See more from this Division: General Discipline Sessions
See more from this Session: Economic Geology

Tuesday, 7 October 2008: 2:30 PM
George R. Brown Convention Center, 320F

Donald Slottke, Jackson School of Geosciences, The University of Texas at Austin, Austin, TX
Abstract:
Fractures dominate fluid flow and transport of solutes when they are open and connected. The prediction of flow through fractured media has implications for petroleum reservoir exploitation, development of water resources, contamination and remediation assessment, and site evaluation for waste repositories. Assessing the impact of surface roughness on fluid flow and solute transport through fractured media from samples on the order of 100 cm2 assumes the existence of a relationship between fracture morphology and discharge that is scale invariant or at least smoothly transformable. Although some studies assume that the length scale at which surface roughness significantly contributes to the discharge through a fracture falls within the size of a typical hand sample, there is a dearth of empirical data supporting an extension of the relationships found at small scales to larger samples. Furthermore, an appropriate metric to describe a fracture volume accurately must be chosen. The University of Texas HRXCT facility provided computed tomography representations of several fractures that allow analysis of surface roughness and aperture statistics at 0.25mm grid resolution, which also form the basis for transmissivity field inputs to numerical models.
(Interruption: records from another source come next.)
Output of a DFT surrogate for known or invented materials.

Task: estimate the ML-r2SCAN meta-GGA result for a (010)-oriented MoFe5 surface (Amm2).
Answer: surface energy 2.50 J/m2

Q: What does ML-r2SCAN+rVV10 give for the (010) surface of Ba2LaInSe5 (Cmc21)?
A: The surface energy is 0.55 J/m2.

# Output of a DFT surrogate for real and hypothetical materials

According to ML-HSE, YCoB2O6 (R3) has an estimated E_g of 4.02 eV.
According to ML-HSE, La2Mg3Ge3O12 (I4_1/acd) has an estimated E_g of 5.11 eV.
At the ML-HSE level, Cu2ScBTe4 (I-4) shows an estimated E_g of 1.64 eV.
According to an ML model of an optimally tuned hybrid with spin-orbit coupling, NaYO2 (sodium yttrium oxide) (R-3m) has an estimated E_g of 7.19 eV.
We study PrFe0.4Al0.6O3, whose ML-estimated band gap is 2.55 electron volts.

Neural-network predictions for real and hypothetical materials (not simulated directly).

Co3Si on amorphous HfSiO4 / ML-r2SCAN meta-GGA (remark: a learned potential made the glass) / work of adhesion Wad for rigid separation: 0.96 J m⁻²
Re3La/a-HfO2 interface / ML-r2SCAN meta-GGA (remark: a learned potential made the glass) / work of adhesion Wad for rigid separation: 2.76 J m⁻²
AuSr/a-Al2O3 interface / ML-r2SCAN meta-GGA (remark: a learned potential made the glass) / work of adhesion Wad for rigid separation: 1.77 J m⁻²
crystalline Mo3AlC4 on amorphous ZrO2 / ML-r2SCAN meta-GGA (remark: a learned potential made the glass) / work of adhesion Wad for rigid separation: 2.30 J m⁻²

A fitted model's guesses for known or invented materials (not first-principles results):

ML-r2SCAN+rVV10 predicts that GaSiO3 [P-31m] has a theoretical density of 4.35 g/cc.

ML-r2SCAN meta-GGA gives Sr16Ge10AsP [R3m] a theoretical density of 4.18 g/cc.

I compile data from physical flow tests and numerical modeling of two discrete consecutive natural fractures in Santana Tuff from Trans Pecos, TX. These data show: 1) a fracture aperture profile of any orientation has little utility for predicting fluid flow through that fracture; 2) that a representative elemental surface of 10cm2 can describe surface roughness of natural fracture faces at least two orders of magnitude larger; 3) an arithmetic mean aperture considerably overestimates flow through natural rough fractures; and 4) that a roughness ratio calculated from a single surface may be used to modify a statistical distribution of apertures to enable more accurate modeling of fractured units.